- WHAT YOU WILL DO: Return exactly the lines of the records below, starting at the line that contains "Computed values" and ending at the line that contains "[r²SCAN] Ca₅Ge₃O₁₁ [P1̄, no.", with both of those lines kept.

Stored entries:
═══
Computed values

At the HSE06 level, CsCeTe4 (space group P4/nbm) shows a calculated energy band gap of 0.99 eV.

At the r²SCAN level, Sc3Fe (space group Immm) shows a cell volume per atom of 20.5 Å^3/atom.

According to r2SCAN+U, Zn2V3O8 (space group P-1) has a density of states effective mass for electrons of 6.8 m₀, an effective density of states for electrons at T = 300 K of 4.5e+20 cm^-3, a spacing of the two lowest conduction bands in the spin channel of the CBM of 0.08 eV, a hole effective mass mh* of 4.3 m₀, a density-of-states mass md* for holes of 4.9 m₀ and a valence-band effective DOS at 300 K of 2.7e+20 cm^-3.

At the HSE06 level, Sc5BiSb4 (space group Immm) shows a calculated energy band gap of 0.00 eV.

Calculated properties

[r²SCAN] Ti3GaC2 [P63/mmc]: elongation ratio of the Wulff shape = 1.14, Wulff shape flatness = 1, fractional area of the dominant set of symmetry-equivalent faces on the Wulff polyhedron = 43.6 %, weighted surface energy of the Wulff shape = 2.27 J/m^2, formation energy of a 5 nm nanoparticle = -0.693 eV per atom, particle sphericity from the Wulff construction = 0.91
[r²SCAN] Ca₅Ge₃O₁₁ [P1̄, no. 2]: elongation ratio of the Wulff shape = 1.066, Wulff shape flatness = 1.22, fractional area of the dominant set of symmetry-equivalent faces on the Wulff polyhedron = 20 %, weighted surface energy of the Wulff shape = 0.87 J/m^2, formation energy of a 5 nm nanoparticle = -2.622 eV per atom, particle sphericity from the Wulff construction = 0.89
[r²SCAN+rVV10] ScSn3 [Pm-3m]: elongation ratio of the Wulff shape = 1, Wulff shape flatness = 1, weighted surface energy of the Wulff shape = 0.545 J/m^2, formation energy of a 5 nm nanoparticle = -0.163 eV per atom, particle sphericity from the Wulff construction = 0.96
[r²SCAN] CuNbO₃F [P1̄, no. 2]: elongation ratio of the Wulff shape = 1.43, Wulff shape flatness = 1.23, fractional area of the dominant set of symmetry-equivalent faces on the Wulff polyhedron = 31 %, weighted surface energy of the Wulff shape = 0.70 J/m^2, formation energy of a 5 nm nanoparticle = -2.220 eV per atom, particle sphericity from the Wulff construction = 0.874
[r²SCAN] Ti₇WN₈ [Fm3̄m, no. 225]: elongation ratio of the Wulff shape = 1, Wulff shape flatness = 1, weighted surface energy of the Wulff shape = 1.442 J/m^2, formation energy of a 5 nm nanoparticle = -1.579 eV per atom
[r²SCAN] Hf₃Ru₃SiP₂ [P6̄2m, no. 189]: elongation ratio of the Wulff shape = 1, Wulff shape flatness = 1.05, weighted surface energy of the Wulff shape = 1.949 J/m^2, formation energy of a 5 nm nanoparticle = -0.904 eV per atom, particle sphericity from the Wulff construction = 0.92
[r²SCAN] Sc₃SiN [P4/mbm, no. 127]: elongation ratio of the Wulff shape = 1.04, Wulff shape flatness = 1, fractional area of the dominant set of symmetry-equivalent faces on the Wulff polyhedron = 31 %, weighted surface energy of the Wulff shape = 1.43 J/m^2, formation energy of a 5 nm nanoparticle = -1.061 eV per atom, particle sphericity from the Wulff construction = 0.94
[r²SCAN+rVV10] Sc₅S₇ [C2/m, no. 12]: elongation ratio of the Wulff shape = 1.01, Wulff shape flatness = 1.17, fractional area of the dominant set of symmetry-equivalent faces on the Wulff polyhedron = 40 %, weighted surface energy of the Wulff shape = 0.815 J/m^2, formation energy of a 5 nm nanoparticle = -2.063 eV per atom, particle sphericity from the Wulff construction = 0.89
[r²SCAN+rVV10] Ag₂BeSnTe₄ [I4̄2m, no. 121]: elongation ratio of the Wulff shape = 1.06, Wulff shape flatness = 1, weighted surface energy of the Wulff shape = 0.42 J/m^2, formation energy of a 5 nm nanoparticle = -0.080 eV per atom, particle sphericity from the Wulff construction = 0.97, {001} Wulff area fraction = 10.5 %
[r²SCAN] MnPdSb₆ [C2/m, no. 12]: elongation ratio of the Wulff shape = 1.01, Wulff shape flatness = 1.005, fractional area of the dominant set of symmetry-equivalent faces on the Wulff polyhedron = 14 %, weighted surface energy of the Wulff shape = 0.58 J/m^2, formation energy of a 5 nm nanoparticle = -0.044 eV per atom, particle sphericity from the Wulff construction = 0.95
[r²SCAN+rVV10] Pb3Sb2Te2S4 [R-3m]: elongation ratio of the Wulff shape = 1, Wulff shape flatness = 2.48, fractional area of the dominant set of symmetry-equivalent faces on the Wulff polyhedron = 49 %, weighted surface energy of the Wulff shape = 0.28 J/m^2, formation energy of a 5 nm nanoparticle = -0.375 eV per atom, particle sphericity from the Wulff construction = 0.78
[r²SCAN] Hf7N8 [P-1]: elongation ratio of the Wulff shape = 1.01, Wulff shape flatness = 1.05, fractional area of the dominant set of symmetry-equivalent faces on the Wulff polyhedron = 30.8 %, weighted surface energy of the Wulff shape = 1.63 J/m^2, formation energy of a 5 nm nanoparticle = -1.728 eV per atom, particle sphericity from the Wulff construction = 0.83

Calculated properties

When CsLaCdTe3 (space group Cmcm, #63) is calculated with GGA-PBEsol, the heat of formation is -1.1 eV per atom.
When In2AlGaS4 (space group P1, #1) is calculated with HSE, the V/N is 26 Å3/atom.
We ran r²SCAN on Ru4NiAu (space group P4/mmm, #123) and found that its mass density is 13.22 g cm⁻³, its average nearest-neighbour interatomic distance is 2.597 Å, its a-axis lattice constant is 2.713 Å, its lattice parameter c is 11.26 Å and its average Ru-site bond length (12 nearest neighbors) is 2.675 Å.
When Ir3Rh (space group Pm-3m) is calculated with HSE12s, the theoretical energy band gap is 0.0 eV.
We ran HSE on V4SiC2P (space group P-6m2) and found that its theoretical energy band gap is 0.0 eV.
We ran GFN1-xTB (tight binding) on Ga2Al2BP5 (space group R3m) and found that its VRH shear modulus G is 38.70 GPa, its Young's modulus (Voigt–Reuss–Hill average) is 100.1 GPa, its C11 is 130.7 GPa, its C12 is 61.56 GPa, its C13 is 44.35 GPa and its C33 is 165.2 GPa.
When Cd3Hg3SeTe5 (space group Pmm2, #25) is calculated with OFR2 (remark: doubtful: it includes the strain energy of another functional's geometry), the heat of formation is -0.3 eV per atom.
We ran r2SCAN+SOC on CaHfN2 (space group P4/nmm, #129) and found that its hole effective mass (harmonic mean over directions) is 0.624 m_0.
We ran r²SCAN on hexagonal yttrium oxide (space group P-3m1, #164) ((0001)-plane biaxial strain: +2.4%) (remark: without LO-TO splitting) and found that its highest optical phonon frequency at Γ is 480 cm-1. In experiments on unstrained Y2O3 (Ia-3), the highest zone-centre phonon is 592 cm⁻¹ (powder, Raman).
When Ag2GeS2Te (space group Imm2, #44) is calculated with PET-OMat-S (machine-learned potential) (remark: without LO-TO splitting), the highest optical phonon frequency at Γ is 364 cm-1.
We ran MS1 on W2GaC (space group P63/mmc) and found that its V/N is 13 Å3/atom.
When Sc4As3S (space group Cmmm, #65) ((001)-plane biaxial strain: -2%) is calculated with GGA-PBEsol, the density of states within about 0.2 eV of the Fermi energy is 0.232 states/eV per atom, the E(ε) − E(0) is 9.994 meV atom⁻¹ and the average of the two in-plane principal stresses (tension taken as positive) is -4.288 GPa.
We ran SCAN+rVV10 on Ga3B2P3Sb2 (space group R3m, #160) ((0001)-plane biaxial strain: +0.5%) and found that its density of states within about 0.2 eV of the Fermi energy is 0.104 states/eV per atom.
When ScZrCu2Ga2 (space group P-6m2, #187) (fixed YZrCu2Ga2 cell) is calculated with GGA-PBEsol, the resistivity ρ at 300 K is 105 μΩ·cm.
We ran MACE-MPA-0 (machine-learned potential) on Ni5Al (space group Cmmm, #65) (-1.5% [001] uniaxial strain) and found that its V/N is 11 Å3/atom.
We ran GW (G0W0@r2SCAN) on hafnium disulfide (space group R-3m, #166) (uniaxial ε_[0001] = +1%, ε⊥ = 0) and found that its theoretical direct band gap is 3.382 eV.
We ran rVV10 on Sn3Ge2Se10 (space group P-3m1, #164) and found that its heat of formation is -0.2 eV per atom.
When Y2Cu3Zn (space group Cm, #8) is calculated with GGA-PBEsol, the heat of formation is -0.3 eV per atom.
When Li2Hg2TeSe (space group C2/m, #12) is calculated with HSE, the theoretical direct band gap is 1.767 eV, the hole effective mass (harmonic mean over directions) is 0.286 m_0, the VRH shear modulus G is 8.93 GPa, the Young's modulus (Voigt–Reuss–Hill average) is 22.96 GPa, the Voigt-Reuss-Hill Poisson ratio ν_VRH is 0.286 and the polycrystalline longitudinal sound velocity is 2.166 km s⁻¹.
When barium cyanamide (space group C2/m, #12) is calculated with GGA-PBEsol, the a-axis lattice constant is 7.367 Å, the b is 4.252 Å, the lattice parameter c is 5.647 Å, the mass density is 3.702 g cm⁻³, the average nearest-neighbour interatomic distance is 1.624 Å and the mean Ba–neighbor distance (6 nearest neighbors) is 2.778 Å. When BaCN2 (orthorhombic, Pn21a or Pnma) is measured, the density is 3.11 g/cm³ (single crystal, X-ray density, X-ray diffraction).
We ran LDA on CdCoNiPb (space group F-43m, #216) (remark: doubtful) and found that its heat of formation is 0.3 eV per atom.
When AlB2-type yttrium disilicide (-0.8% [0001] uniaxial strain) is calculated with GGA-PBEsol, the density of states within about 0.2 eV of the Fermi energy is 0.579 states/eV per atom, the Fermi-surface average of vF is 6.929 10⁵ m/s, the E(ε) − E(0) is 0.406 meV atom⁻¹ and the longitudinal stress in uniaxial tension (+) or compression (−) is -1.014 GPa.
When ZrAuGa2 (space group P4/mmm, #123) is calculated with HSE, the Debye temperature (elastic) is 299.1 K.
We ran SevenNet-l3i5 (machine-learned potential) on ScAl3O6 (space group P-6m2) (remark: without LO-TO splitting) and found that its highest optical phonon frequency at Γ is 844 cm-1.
═══
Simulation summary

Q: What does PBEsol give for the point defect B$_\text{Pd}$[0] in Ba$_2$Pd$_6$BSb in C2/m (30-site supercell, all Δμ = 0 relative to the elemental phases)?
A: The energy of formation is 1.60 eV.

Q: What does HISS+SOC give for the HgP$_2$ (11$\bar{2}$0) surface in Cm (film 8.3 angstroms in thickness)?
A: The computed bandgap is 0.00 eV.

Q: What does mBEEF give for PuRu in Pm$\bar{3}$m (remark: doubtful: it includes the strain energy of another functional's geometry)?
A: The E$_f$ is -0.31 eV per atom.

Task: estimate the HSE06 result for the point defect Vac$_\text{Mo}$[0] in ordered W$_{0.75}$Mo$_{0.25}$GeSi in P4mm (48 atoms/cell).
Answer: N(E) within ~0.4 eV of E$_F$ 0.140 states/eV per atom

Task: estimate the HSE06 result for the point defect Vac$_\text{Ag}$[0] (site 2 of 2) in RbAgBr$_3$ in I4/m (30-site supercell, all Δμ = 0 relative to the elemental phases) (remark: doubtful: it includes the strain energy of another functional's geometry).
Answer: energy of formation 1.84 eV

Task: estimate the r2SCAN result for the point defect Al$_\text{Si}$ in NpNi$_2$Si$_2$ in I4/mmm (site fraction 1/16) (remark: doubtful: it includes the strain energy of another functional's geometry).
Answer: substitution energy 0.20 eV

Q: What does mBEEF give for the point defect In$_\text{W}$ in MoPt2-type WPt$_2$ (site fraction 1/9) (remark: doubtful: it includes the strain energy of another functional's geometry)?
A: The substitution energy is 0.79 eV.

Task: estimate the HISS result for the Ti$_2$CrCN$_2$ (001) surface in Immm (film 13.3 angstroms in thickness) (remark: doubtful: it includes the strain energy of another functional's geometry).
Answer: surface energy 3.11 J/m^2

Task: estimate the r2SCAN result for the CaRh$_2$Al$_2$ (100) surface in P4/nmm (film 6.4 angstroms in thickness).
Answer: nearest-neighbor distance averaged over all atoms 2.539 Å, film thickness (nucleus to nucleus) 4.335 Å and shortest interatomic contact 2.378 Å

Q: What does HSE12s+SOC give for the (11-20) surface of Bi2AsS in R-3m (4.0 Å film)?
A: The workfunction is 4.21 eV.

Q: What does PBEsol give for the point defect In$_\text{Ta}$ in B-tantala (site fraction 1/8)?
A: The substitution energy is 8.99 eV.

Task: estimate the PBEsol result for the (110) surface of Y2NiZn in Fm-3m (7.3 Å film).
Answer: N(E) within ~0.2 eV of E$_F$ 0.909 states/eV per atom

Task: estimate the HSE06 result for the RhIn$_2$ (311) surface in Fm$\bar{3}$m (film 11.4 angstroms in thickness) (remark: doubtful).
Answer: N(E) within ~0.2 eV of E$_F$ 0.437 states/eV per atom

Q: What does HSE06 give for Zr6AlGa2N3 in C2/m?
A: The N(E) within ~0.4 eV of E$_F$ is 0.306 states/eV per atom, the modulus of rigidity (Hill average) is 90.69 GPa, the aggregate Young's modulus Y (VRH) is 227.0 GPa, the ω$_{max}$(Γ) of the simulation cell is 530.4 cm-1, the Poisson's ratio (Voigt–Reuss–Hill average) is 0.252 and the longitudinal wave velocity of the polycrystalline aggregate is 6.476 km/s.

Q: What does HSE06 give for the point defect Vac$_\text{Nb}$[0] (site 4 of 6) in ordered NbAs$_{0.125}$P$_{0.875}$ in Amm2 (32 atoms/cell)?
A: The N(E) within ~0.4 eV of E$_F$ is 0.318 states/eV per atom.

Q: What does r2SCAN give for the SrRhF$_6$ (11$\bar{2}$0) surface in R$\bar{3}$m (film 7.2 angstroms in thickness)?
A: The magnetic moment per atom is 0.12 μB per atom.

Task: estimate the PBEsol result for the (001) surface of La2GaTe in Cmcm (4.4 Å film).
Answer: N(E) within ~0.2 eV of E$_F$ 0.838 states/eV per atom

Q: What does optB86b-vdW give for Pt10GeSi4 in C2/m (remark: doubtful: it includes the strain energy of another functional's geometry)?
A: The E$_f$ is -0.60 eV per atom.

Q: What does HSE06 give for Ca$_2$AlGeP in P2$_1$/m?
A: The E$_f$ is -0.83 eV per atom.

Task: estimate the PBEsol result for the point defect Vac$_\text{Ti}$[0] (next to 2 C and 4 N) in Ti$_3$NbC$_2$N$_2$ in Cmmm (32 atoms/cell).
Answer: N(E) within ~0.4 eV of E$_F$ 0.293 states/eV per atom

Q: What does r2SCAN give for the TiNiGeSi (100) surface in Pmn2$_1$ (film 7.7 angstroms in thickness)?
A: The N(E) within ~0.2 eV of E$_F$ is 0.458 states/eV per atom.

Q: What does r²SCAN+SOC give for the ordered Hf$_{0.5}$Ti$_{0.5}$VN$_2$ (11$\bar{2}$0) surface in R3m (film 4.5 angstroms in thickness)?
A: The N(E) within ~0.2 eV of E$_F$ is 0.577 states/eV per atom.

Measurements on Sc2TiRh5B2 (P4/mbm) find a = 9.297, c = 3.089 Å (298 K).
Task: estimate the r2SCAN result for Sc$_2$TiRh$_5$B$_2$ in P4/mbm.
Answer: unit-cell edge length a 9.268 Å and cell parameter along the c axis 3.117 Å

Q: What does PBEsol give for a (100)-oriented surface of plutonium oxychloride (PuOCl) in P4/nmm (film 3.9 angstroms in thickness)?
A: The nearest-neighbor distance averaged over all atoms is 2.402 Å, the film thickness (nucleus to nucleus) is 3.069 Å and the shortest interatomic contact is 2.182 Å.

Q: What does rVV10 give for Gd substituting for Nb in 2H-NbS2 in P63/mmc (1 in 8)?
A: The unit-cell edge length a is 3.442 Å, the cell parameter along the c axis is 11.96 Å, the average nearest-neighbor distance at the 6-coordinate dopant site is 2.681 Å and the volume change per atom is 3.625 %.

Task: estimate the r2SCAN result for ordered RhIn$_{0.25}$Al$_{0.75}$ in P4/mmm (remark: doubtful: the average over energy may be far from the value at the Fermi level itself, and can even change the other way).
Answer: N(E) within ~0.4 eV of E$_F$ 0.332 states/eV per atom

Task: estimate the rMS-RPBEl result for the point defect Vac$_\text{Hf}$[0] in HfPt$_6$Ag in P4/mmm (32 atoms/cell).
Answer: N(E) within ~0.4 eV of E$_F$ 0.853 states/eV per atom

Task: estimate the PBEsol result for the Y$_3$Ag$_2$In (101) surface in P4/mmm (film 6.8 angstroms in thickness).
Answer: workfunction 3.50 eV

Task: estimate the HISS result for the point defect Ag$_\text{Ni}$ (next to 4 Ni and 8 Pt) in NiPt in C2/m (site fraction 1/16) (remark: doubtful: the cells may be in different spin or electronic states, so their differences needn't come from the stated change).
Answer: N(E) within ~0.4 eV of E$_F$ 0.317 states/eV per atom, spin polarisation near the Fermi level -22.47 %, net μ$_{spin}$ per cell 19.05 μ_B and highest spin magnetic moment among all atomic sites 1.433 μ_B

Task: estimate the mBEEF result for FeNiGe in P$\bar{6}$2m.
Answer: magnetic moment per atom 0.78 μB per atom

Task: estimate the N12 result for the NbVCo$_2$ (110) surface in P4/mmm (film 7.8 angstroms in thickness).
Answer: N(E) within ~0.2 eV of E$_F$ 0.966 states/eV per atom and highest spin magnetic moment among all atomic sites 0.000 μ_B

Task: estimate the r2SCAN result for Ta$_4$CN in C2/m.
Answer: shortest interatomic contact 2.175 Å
═══
- EXERCISE RESULT:
Computed values

At the HSE06 level, CsCeTe4 (space group P4/nbm) shows a calculated energy band gap of 0.99 eV.

At the r²SCAN level, Sc3Fe (space group Immm) shows a cell volume per atom of 20.5 Å^3/atom.

According to r2SCAN+U, Zn2V3O8 (space group P-1) has a density of states effective mass for electrons of 6.8 m₀, an effective density of states for electrons at T = 300 K of 4.5e+20 cm^-3, a spacing of the two lowest conduction bands in the spin channel of the CBM of 0.08 eV, a hole effective mass mh* of 4.3 m₀, a density-of-states mass md* for holes of 4.9 m₀ and a valence-band effective DOS at 300 K of 2.7e+20 cm^-3.

At the HSE06 level, Sc5BiSb4 (space group Immm) shows a calculated energy band gap of 0.00 eV.

Calculated properties

[r²SCAN] Ti3GaC2 [P63/mmc]: elongation ratio of the Wulff shape = 1.14, Wulff shape flatness = 1, fractional area of the dominant set of symmetry-equivalent faces on the Wulff polyhedron = 43.6 %, weighted surface energy of the Wulff shape = 2.27 J/m^2, formation energy of a 5 nm nanoparticle = -0.693 eV per atom, particle sphericity from the Wulff construction = 0.91
[r²SCAN] Ca₅Ge₃O₁₁ [P1̄, no. 2]: elongation ratio of the Wulff shape = 1.066, Wulff shape flatness = 1.22, fractional area of the dominant set of symmetry-equivalent faces on the Wulff polyhedron = 20 %, weighted surface energy of the Wulff shape = 0.87 J/m^2, formation energy of a 5 nm nanoparticle = -2.622 eV per atom, particle sphericity from the Wulff construction = 0.89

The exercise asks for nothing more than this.